How do you differentiate #f(x)=1/sin(e^arctanx)# using the chain rule?

1 Answer
Nov 10, 2015

Answer:

#dy/dx = -(csc(e^(arctan(x)))cot(e^(arctan(x)))e^(arctan(x)))/(x^2+1)#

Explanation:

So we have

#y = 1/sin(e^(arctan(x))) = csc(e^(arctan(x)))#

While the cosecant has a tabled, standard derivative we can work with the sine too, if you don't remember / don't have a standard derivative table handy.
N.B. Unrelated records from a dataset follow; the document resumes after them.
Calculated properties

diamond-cubic germanium (Fd-3m, No. 227) by revPBE → bulk modulus 56 GPa; vs experimental value: bulk modulus 75 GPa (diamond, 300 K)
barium pentatitanate (BaTi₅O₁₁) (P2₁/c, No. 14) by LDA → lattice constant a 7.438 Å, lattice constant b 13.880 Å, lattice constant c 9.786 Å, cell angle β 130.24 degrees
Ba3NiTa2O9 (P-3m1) by HSE06+D3 → lattice constant a 5.701 Å, lattice constant c 7.017 Å; vs experimental value: a = 5.755, c = 7.075 Å (diffraction)
strontium tetraborate (SrB₄O₇) (Pmn2₁, No. 31) by HSEsol → volume 8 Å³/atom; vs experimental value: volume 8.42 Å³/atom (diffraction)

We ran PET-MAD-S 1.6 (machine-learned potential) on neutral B at an interstitial site in MgZr3N (Pmmm) (30-atom supercell, referenced to the pure elements) and found that its defect formation energy is -0.38 eV.

We ran HSE06 on the neutral O vacancy (2-fold site) in hexagonal KLiSO4 (42-atom supercell, referenced to the pure elements) (remark: doubtful: it includes the strain energy of another functional's geometry) and found that its defect formation energy is 3.25 eV.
Compound; Space group; Functional; Effective electron mass in the a direction [m₀]; b-axis electron effective mass [m₀]; Effective electron mass along c* [m₀]
potassium scandium indium oxide K3ScIn2O6; C2/m; r2SCAN; 0.34; 0.35; 0.55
Calculated properties

Within sX-LDA, the (100) surface of AgCuAl2S4 [I-42m] (13.3 Å film) is found to have an electron affinity of 5.3 eV.

Ag2Al [Cm] was studied in r2SCAN+SOC, where its density of states within about 0.4 eV of the Fermi level equals 0.261 states/eV per atom.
First-principles data

* Sr3Rh2O7 [I4/mmm]: DFT (r2SCAN) density 6.16 g/cm³, energy above competing phases 36 meV/atom, cohesive energy 5.04 eV/atom, states at Fermi level 0.39 per eV per atom
* TaTlSe3 [Pnma, #62]: r2SCAN+rVV10 density 8.05 g/cm³, energy above competing phases -12 meV/atom, cohesive energy 4.52 eV/atom
* RuMnBr6 [R-3, #148]: r2SCAN+U+rVV10 density 5.19 g/cm³, energy above competing phases 60 meV/atom, states at Fermi level 0.56 per eV per atom
* TlFeS2O8 [R-3, #148]: DFT (r2SCAN) density 4.48 g/cm³, energy above competing phases -29 meV/atom, cohesive energy 4.45 eV/atom
* U9Si2C8 [I4/mmm, #139]: DFT-PBE density 12.91 g/cm³, energy above competing phases 20 meV/atom, cohesive energy 6.92 eV/atom, states at Fermi level 1.67 per eV per atom
* L12 Pt3Pb [Pm-3m]: DFT (r2SCAN) density 19.19 g/cm³, energy above competing phases 35 meV/atom, cohesive energy 5.08 eV/atom, states at Fermi level 0.29 per eV per atom
* brannerite-type V2CdO6: DFT (r2SCAN) density 4.80 g/cm³, energy above competing phases -15 meV/atom, cohesive energy 5.35 eV/atom; vs experiment: density = 4280 kg/m³
* FeCaSbBr7 [P-1, #2]: r2SCAN+rVV10 density 4.08 g/cm³, energy above competing phases 52 meV/atom, cohesive energy 3.14 eV/atom
* Cu5Tl2O8 [Immm, #71]: DFT (r2SCAN) density 6.70 g/cm³, energy above competing phases 122 meV/atom, cohesive energy 3.73 eV/atom
* MnNa2TeO6 [P-31c, #163]: DFT-PBE density 4.33 g/cm³, energy above competing phases -56 meV/atom, cohesive energy 4.26 eV/atom
* Pd4Os3Re5 [P3m1, #156]: DFT (r2SCAN) density 18.37 g/cm³, energy above competing phases 35 meV/atom, cohesive energy 6.56 eV/atom, states at Fermi level 0.90 per eV per atom
* ScNbO4 [Pnc2]: r2SCAN+U density 4.78 g/cm³, energy above competing phases 14 meV/atom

Computed values

Task: estimate the r2SCAN+rVV10 result for C8H7ClO2Ru (P21/c, no. 14).
Answer: average volume per atom 12 Å³/atom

First-principles data

According to SevenNet-0 (machine-learned potential), Se4SnY5 (I4/m) has a lowest optical phonon at the zone centre (negative if imaginary) of 15.11 cm⁻¹.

Calculations on K2RbOBr (P4/mmm) with DFT (LDA) yield an E_f of -1.66 eV/atom.
With DFT-r2SCAN, we obtain for cubic TaMo (Fd-3m) an E_f of -0.09 eV/atom.
Calculations on trigonal BaCaCu2P2 (P-3m1) with PET-OMat-S (machine-learned potential) yield an E_f of -0.80 eV/atom.
Calculations on cubic LiZrRuAs (F-43m) with DFT-PBEsol yield an E_f of -0.63 eV/atom.
With TM, we obtain for trigonal MgLaIr2Ge2 (P-3m1) (remark: doubtful: it includes the strain energy of another functional's geometry) an E_f of -0.70 eV/atom.
With r2SCAN-L, we obtain for SrPd5 (P6/mmm) an E_f of -0.37 eV/atom.
With r2SCAN+SOC, we obtain for hexagonal FrCdCl3 (P6_3/mmc) an E_f of -1.77 eV/atom.
Calculations on orthorhombic Rb4AuI3 (Cmmm) with MACE-MPA-0 (machine-learned potential) yield an E_f of -1.30 eV/atom.
Calculations on In2Ga2P3Bi (Cmm2) with DFT (LDA) yield an E_f of -0.13 eV/atom.
With DFT-PBEsol, we obtain for tetragonal Cs2PbClBr5 (I4mm) an E_f of -1.30 eV/atom.
With rev-vdW-DF2, we obtain for Ba2Ca2SiGeS8 (Pm) an E_f of -1.65 eV/atom.
With DFT-r2SCAN, we obtain for La4HfZr3Ge4 (C2/m) an E_f of -0.71 eV/atom.
Calculations on chalcopyrite LiInS2 with DFT (LDA) (remark: doubtful: it includes the strain energy of another functional's geometry) yield an E_f of -1.02 eV/atom.
Calculations on Tl3VSe4 (I-43m) with DFT-r2SCAN yield an E_f of -0.66 eV/atom.
Calculations on hexagonal La2Ag6AlGa3 (P-6m2) with vdW-DF3-opt1 yield an E_f of -0.28 eV/atom.
With vdW-DF-cx, we obtain for InGa3AlSb5 (R3m) an E_f of -0.07 eV/atom.
With BEEF-vdW, we obtain for CsLaTe2O8 (P-3m1) an E_f of -1.67 eV/atom.
Calculations on monoclinic CdZn3Se2Te2 (Cm) with MS0 (remark: doubtful: it includes the strain energy of another functional's geometry) yield an E_f of -0.53 eV/atom.
In experiments on BaF2 (Fm-3m), the formation enthalpy is -287.9 kcal/mol (298 K). Calculations on hexagonal BaF2 (P-62m) with BLYP yield an E_f of -4.00 eV/atom.
With r2SCAN+SOC, we obtain for tetragonal BaMgHfSe4 (P4/nbm) (remark: doubtful: it includes the strain energy of another functional's geometry) an E_f of -1.69 eV/atom.
Calculations on orthorhombic TlPS3 (Immm) with vdW-DF3-opt2 yield an E_f of -0.43 eV/atom.
Calculations on hexagonal Ti4GePN2 (P-6m2) with DFT-r2SCAN yield an E_f of -1.43 eV/atom.
Calculations on trigonal SrLaAl2Si2 (P-3m1) with PET-OMAD-S (machine-learned potential) yield an E_f of -0.49 eV/atom.
With DFT-PBEsol, we obtain for orthorhombic Zn2SbTe (Amm2) an E_f of -0.02 eV/atom.
Calculations on cubic ZrPtCuAl (F-43m) with SOGGA11 yield an E_f of -0.80 eV/atom.
With AM05, we obtain for tetragonal Ti3Zn2Al (P4/mmm) (remark: doubtful: it includes the strain energy of another functional's geometry) an E_f of -0.28 eV/atom.
With DFT-HSE06, we obtain for CsRb3S2 (P-4m2) an E_f of -1.07 eV/atom.
With DFT-PBEsol, we obtain for PtPdAgGa (P4mm) an E_f of -0.43 eV/atom.
Calculations on trigonal In2AlN2P (P3m1) with optB88-vdW (remark: doubtful: it includes the strain energy of another functional's geometry) yield an E_f of -0.31 eV/atom.
With DFT-HSE06, we obtain for tetragonal Rb4Li4TeSe3 (I4mm) an E_f of -1.26 eV/atom.
Calculations on trigonal ZrGe2O6 (P-31m) with DFT (LDA) yield an E_f of -2.62 eV/atom.
With r2SCAN+SOC, we obtain for IrCuZnAl (I-4m2) an E_f of -0.42 eV/atom.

Let's say that #u = sin(e^(arctan(x)))#

#dy/dx = d/(du)u^(-1)(du)/dx#
#dy/dx = -u^(-3/2)d/dx(sin(e^(arctan(x)))#

Let's say that #v = e^(arctan(x))#

#dy/dx = -u^(-3/2)d/(dv)sin(v)(dv)/dx = -u^(-3/2)cos(v)d/dx(e^(arctan(x)))#

Let's say that #w = arctan(x)#

#dy/dx = -u^(-3/2)cos(v)d/(dw)e^(w)(dw)/dx#
#dy/dx = -u^(-3/2)cos(v)e^(w)d/dx(arctan(x))#
#dy/dx = -(u^(-3/2)cos(v)e^(w))/(x^2+1)#

Putting it all in terms of #x#

#dy/dx = -(csc(e^(arctan(x)))cot(e^(arctan(x)))e^(arctan(x)))/(x^2+1)#